One a half year later, the conflict in Syria is far deadlier and more complicated with few areas still spared from the violence. The alleged use of chemical weapons by Assad’s regime almost pushed the United States to intervene militarily. The manpower and considerable resources of Lebanon’s Hezbollah movement have been devoted to the defense of his government, resulting in a string of military victories of loyalist forces in the west of the country and near Aleppo, the second biggest city.
For the Syrian opposition’s sympathizers abroad, the most worrying development has been the proliferation and expanding power of Islamist battalions, groups that boast a conservative estimate of tens of thousands of fighters who are just as committed to establishing an Islamic state in Syria as they are to overthrowing Assad.
Arab and European countries and the United States tried to mitigate the influence of these Islamist brigades by boosting the visibility of the relatively moderate Free Syrian Army. In December 2012, with American and European support, fighters under the Free Syrian Army umbrella or close to it came together and established a Supreme Military Command. In theory, the organization was supposed to provide a traditional chain of command that Western powers could use to better funnel humanitarian assistance and lethal support. The internal fractures within the broad coalition, however, proved difficult to manage.
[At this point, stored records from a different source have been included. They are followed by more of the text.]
First-principles data

clean (0001) facet of Co, inhibitor layer of butanethiol (bound by BuSH → C4H9S* + ½ H2), in-plane cell area 1.47 nm² by r2SCAN+rVV10 (remark: this method missed its lab check on layers' densities and losses) -> areal density at saturation (limit: no sites left, or further molecules bound more than 1.5 eV less strongly than the first) 6.1 molecules per nm²
bare Ru(0001), reaction Ta(NMe2)5 → Ta(NMe2)4* + NMe2* (Ta(NMe2)5 = pentakis(dimethylamido)tantalum) at a full inhibitor layer of (dimethylamino)trimethylsilane (bound by SiMe3(NMe2) → SiC5H14N* + ½ H2; 1.9 per nm²), less one molecule per cell,, 1.57 nm² cell, gas at 10 Pa by transition-state theory on r2SCAN+rVV10 (remark: not checked against measurements; an unconfirmed saddle; with estimated vibrations) -> log10 of the attempt frequency for reaction from the adsorbed state in s⁻¹ at 250 °C 9.0, log10 of the rate constant from the adsorbed state in s⁻¹ at 250 °C 3.9
monoclinic (P21/c) ZrO2 with Sm on 12.5% of the cation sites and compensating vacancies on 3.12% of the O sites, stress-free, one quasi-random Zr28Sm4O62 cell by DFT (r2SCAN) (remark: not checked against measurements) -> mean high-frequency relative permittivity 4.72
amorphous SiO2 with 4.1 Si-CH3 groups/nm², C atom (in CH3; bonded to 3 H, and to Si of the surface) of reacted GaMe3 (split into C2H6Ga (on O) and CH3 (on Si)), θ = 0.69 nm⁻² by HSE06 ΔSCF on r2SCAN+rVV10 geometries (remark: not checked against measurements; one small patch, and a learned potential made the glass; other products may be lower) -> shift in carbon 1s binding energy from that of carbon bonded to 3 H and Ga in trimethylgallium vapour -0.27 eV
the gas-phase dissociation SiOBr⁺ → SiBr + O⁺ by ωB97M-V//ωB97X-D3(BJ) (remark: not checked against measurements) -> ΔE_diss(0 K) 10.30 eV
an extra K atom in amorphous ZrO2, charge +1, Fermi level at mid-gap, mean over cells' lowest sites by HSE06 on r2SCAN geometries (remark: not checked against measurements; a learned potential made the glass) -> solution energy with a gas-phase K atom as reference -2.20 eV
the reaction CH3NCH2* → CH2NCH2* + H* on Ni/Si-terminated NiSi(111) by harmonic transition-state theory on r2SCAN+rVV10//rev-vdW-DF2 (remark: the same calculation in rev-vdW-DF2 missed its lab check on barriers) -> log10 of the forward rate constant in s⁻¹ at 200 °C 2.3, log10 of the forward rate constant in s⁻¹ at 300 °C 4.1, log10 of the forward rate constant in s⁻¹ at 400 °C 5.4, log10(k_rev/s⁻¹) at 300 °C, per site at unit coverages 2.0, base-10 logarithm of the reactive sticking coefficient at 300 °C 0.0
clean (100) surface of silicon with p(2×2) ordering of buckled dimers, surface Si atom (bonded to 3 Si, and to N of the adsorbate; 0.4 Å below the adsorbate-free surface's top heavy atom; one of 2 alike) beside intact adsorbed N2O, θ = 0.85 nm⁻² by r2SCAN ΔSCF on r2SCAN+rVV10 geometries (remark: at best metastable, as a reacted form is lower) -> silicon 2p3/2 ionisation energy referred to the adsorbate-free surface's vacuum level after calibration against a single measured line 104.51 eV, Si 2p3/2 CLS relative to the substrate component 0.27 eV, Si 2p3/2 initial-state shift vs. the substrate line 0.10 eV, final-state relaxation term in BE(Si 2p3/2) − BE(substrate Si 2p3/2) 0.17 eV
4H-SiC, nearest-neighbor O_C–B_Si pair, 4H polytype, charge 0, spin 1/2, on the hexagonal site of C and the quasi-cubic site of Si, about Cs symmetry, nucleus: Si with 1 O at 1.85 Å and 3 C at 1.85 to 1.86 Å, 3.6 Å from the atom with the most spin, mean of 2 alike by hybrid DFT (HSE06) (remark: rough, as it's sensitive to the k-mesh; the isotropic part lacks core polarization) -> isotropic ²⁹Si hyperfine parameter A_iso -17.7 MHz, b(²⁹Si) (A∥ = a + 2b) -3.80 MHz
tantalum arsenide TaAs [I41md], freestanding 1.17-nm-thick (001)-oriented thin film, 8 atomic layers thick, inequivalent surfaces, Ta termination on top by DFT (r2SCAN) (remark: a lower magnetic state may have been missed; magnetic here, unlike the bulk, perhaps spuriously) -> max. site magnetic moment 0.83 Bohr magnetons, lowest signed atom-resolved magnetic moment (positive along the largest moment) -0.03 Bohr magnetons, sum of local magnetic moments per 8-atom cell 0.88 Bohr magnetons
[Ta(NCS)(OH)4(H2O)] in aqueous solution, distorted octahedral, singlet, ligand bound by 1 N; ligand, in any protonation state: thiocyanate by B3LYP-D4/C-PCM with no outer waters -> largest harmonic vibrational wave number ν̃ 3831 cm^-1
single Ni adatom on a freestanding 1T-PtSe2 monolayer by dielectric-dependent range-separated hybrid r2SCAN (remark: such values missed their lab check) -> trap level E_t − E_v (+/2+) -0.18 eV, trap depth E_c − E_t (+/2+) 2.66 eV, CTL (+2/+1) w.r.t. vacuum -6.62 eV, trap level E_t − E_v (0/+) 1.12 eV, trap depth E_c − E_t (0/+) 1.36 eV, CTL (+1/0) w.r.t. vacuum -5.33 eV
adsorbed layer of P atoms on Co/Si-terminated CoSi2(110), slab cell with a surface area of 1.21 nm² by r2SCAN+rVV10//rev-vdW-DF2 (remark: not checked against measurements; at best metastable in rev-vdW-DF2; lies above a mixture of thinner and denser layers in rev-vdW-DF2) -> adsorbate formation energy averaged over the layer, 15.7 nm⁻², with chemical potentials set by PH3(g) and H2(g) -0.48 eV
sapphire (Al2O3), point defect Ca_Al, overall spin moment 1 μB when the defect charge is 0, 0 μB when it is -1 by HISS (remark: such values missed their lab check) -> relaxation energy in charge state 0, from the equilibrium geometry of charge state -1 1.38 eV, S (q = 0, from the q = -1 geometry) 21, effective phonon energy ħΩ in charge state 0, along the 0/-1 configuration coordinate 57 meV, relaxation energy in charge state -1, from the equilibrium geometry of charge state 0 1.91 eV, S (q = -1, from the q = 0 geometry) 27, effective phonon energy ħΩ in charge state -1, along the 0/-1 configuration coordinate 65 meV
the aqueous cleavage of the Si-H bond of Si(OSiH3)3-H (a cluster model of silicon's native oxide) by water (helped by ethylenediamine), 3 further explicit waters, etchant at 1 mol/L, associative path by ωB97M-V/C-PCM//B3LYP-D4 (remark: this method missed its lab check) -> Gibbs free energy barrier at 25 °C (largest rise from the reactants or any preceding minimum) 66.0 kJ/mol, common logarithm of the transition-state theory (TST) rate per bond per second in 1 molar etchant at 25 °C 1.2
C–H bond cleavage in EtCpH* to give (EtCp)* and H* over Ir(211), EtCpH: 1-ethylcyclopentadiene by r2SCAN+rVV10//rev-vdW-DF2 (remark: the same calculation in rev-vdW-DF2 missed its lab check) -> activation barrier relative to the adsorbed reactant 0.67 eV, transition-state energy referenced to the vapour-phase reactant -3.29 eV
gas-phase dissociation Ti(NMe2)(OH)3⁻ → Ti(NMe2)(OH)2 + OH⁻ by ωB97M-V//ωB97X-D3(BJ) (remark: not checked against measurements) -> ΔE_diss(0 K) 3.26 eV
gas-phase dissociation GeHMeCl⁻ → GeMeCl + H⁻ by ωB97M-V//ωB97X-D3(BJ) (remark: not checked against measurements) -> ΔE_diss(0 K) 3.16 eV
single Pt atom on unsupported 1H-phase MoS2 monolayer with one Mo atom removed by rev-vdW-DF2 on r2SCAN+rVV10 geometries (remark: not checked against measurements; a trap on the path costs more to leave; leaving the opening costs more) -> ΔE‡ for passage through the sheet, relative to the landing site 0.00 eV
2H-MoSe2 (P63/mmc) with Ta on 3.12% of the Mo sites (5.0×10²⁰ cm⁻³), bulk layered crystal, periodic array of neutral dopants, at the undoped r2SCAN+rVV10 lattice, no spin-orbit coupling by TASK on r2SCAN+rVV10 geometries (remark: not checked against measurements) -> VBM shift upon doping, with host-core alignment 0.061 eV, remaining spectral weight at the top of the valence band 95 %, VBM weight on Ta 2.7 %, host-core-aligned shift of the conduction band minimum (CBM) with doping 0.024 eV, spectral weight P_Km(k) of the conduction band edge state 97 %, percentage contribution of tantalum to the conduction band minimum (CBM) 0.3 %
*CH2CHCC → *CHCHCC + *H over Mo(110) by RPBE//rev-vdW-DF2 -> activation barrier relative to the adsorbed reactant 0.57 eV
Si2N2O [Cmc21], nearest-neighbor H_i–H_i pair, defect charge of 0 by DFT (r2SCAN) (remark: such values missed their lab check) -> initial-state O 1s BE shift vs. pristine bulk (one atom at 2.4 Å from the defect center, lower-valued of 2 distinct environments there) -0.15 eV, initial-state O 1s core-level binding energy shift relative to the pristine crystal for an atom 2.4 Å from the defect center (higher value of 2 inequivalent site types at that distance) -0.01 eV, N 1s core-electron binding energy shift ΔCEBE referenced to defect-free bulk (initial-state model, mean of 2 atoms at a distance of 2.6 Å from the defect centre) -0.09 eV, Si 2p core-electron binding energy shift ΔCEBE referenced to defect-free bulk (initial-state model, mean of 2 atoms at a distance of 2.9 Å from the defect centre) 0.01 eV, O 1s XPS binding energy shift from the pristine host (initial-state approximation, one atom 2.9 Å away from the defect center) 0.06 eV, N 1s core-electron binding energy shift ΔCEBE referenced to defect-free bulk (initial-state model, mean of 2 atoms at a distance of 2.9 Å from the defect centre) 0.03 eV
Si3N4 [P63/m], β-Si3N4 type, (0001) biaxial tension with equal in-plane strains, zero stress along the plane normal by DFT (r2SCAN) -> mean in-plane true stress σ_∥ (biaxial ε = 0.8%) 4.66 GPa, mean in-plane true stress σ_∥ (biaxial ε = 2%) 11.3 GPa, mean in-plane true stress σ_∥ (biaxial ε = 4%) 21.4 GPa, mean in-plane true stress σ_∥ (biaxial ε = 6%) 29.9 GPa, mean in-plane true stress σ_∥ (biaxial ε = 8%) 36.8 GPa, mean in-plane true stress σ_∥ (biaxial ε = 10%) 41.9 GPa
AlOF in amorphous form, reaction Al* + F* + HNMe2(g) → Al(NMe2)* + HF(g) at a top Al atom (originally bonded to 4 F and 2 O), 1.39 nm² supercell with the surface rebuilt by RPBE//r2SCAN+rVV10 (remark: not checked against measurements; one site of one small amorphous model) -> ΔE_rxn for the ligand-uptake step 1.36 eV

The result has been nothing short of a Islamist resurgence in Syria. As of this month, intelligence assessments say the Islamists control the majority of anti-Assad forces, some of which include two highly radical but effective branches linked to Al Qaeda. Given the current trajectory of the war, the share of Islamist fighters is only likely to go up further.
Despite significant wariness in the United States about the presence of these groups, the Obama Administration feels compelled to once again change its Syria policy. Rather than ignoring or marginalizing the anti-Assad Islamists on the battlefield, America and its allies Britain, France and Saudi Arabia are reaching out to them in order to gauge the their objectives. According to The Wall Street Journal, Western envoys have already met directly with representatives of these Islamist groups in Turkey.
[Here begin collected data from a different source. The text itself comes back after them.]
Simulation summary

pyrochlore Gd2Hf2O7 | r2SCAN, with HSE06's ε∞ | static permittivity: 34.7
cubic Lu2Ge2O7 | hybrid DFT (HSE06) | static permittivity: 18.3
Ba2YAgO3Te (P-421m, #113) | DFT (r2SCAN) | static permittivity: 18.2
YAlO3 (C2/c, #15) | DFT (r2SCAN) | static permittivity: 24.8; vs experimental value: YAlO3 (phase not stated): static permittivity = 16 (77 K, at 10 GHz)
Tl2W2O7 (P21/c, #14) | DFT (r2SCAN) | static permittivity: 27.8
CaHfTa2O8 (C2/c, #15) | hybrid DFT (HSE06) | static permittivity: 19.5
2H-WS2 (P63/mmc) | r2SCAN+rVV10 | static permittivity: 10.7
wolframite NiWO4 | r2SCAN+U, with HSE06's ε∞ | static permittivity: 14.6; vs experimental value: static permittivity = 13.6 (298 K, epsilon22 component, 5-500 kHz)
SrBe4SnO7 (P63mc, #186) | r2SCAN+rVV10 | static permittivity: 10.4
α-Sr3(PO4)2 | hybrid DFT (HSE06) | static permittivity: 18.7
CaLa2ZrO6 (P21/c) | hybrid DFT (HSE06) | static permittivity: 32.1
ZnScGaTiO6 (P-1, #2) | DFT (r2SCAN) | static permittivity: 17.5
CeThTi6O16 (Cm) | DFT (r2SCAN) | static permittivity: 43.2
LaHfTaO6 (Pna21) | hybrid DFT (HSE06) | static permittivity: 24.4
MgHfTa2O8 (C2/c, #15) | hybrid DFT (HSE06) | static permittivity: 19.2
SrSO4 (P21/c, #14) | hybrid DFT (HSE06) | static permittivity: 10.3; vs experimental value: SrSO4 (celestite, Pnma): static permittivity = 11.5 (at 1 MHz)
Lu2Sc2GaAl3O12 (P-1) | hybrid DFT (HSE06) | static permittivity: 19.1
Tl4WO5 (I4, #79) | DFT (r2SCAN) | static permittivity: 36.7
Al2HfO5 (Cmcm, #63) | HSEsol | static permittivity: 33.5
ordered YGa0.5Al0.5O3 (P21/c, #14) | DFT (r2SCAN) | static permittivity: 17.5
Sr7PtSn8O24 (P4mm, #99) | r2SCANh | static permittivity: 22.4
Zr(TeO3)2 (P41212, #92) | DFT (r2SCAN) | static permittivity: 16.0
ordered Hf0.75Zr0.25O2 (P-42m, #111) | DFT (r2SCAN) | static permittivity: 74.7
ZnSc3InGa4TiO15 (P21, #4) | DFT (r2SCAN) | static permittivity: 17.1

The latest overture toward the Islamist battalions will no doubt further upset a Supreme Military Council that is already livid about America’s decision to hold off on bombing Assad’s military bases in retaliation for his use of chemical weapons. American lawmakers, too, can be expected to be critical of reaching out to groups that are seen as anti-Western.
Whether the administration succeeds in its goal of convincing the Islamists to participate in a peace conference is hard to predict. But whatever they choose to do, the fact that the states that oppose Assad are relegated to holding talks with them is an indication of just how powerful they have become.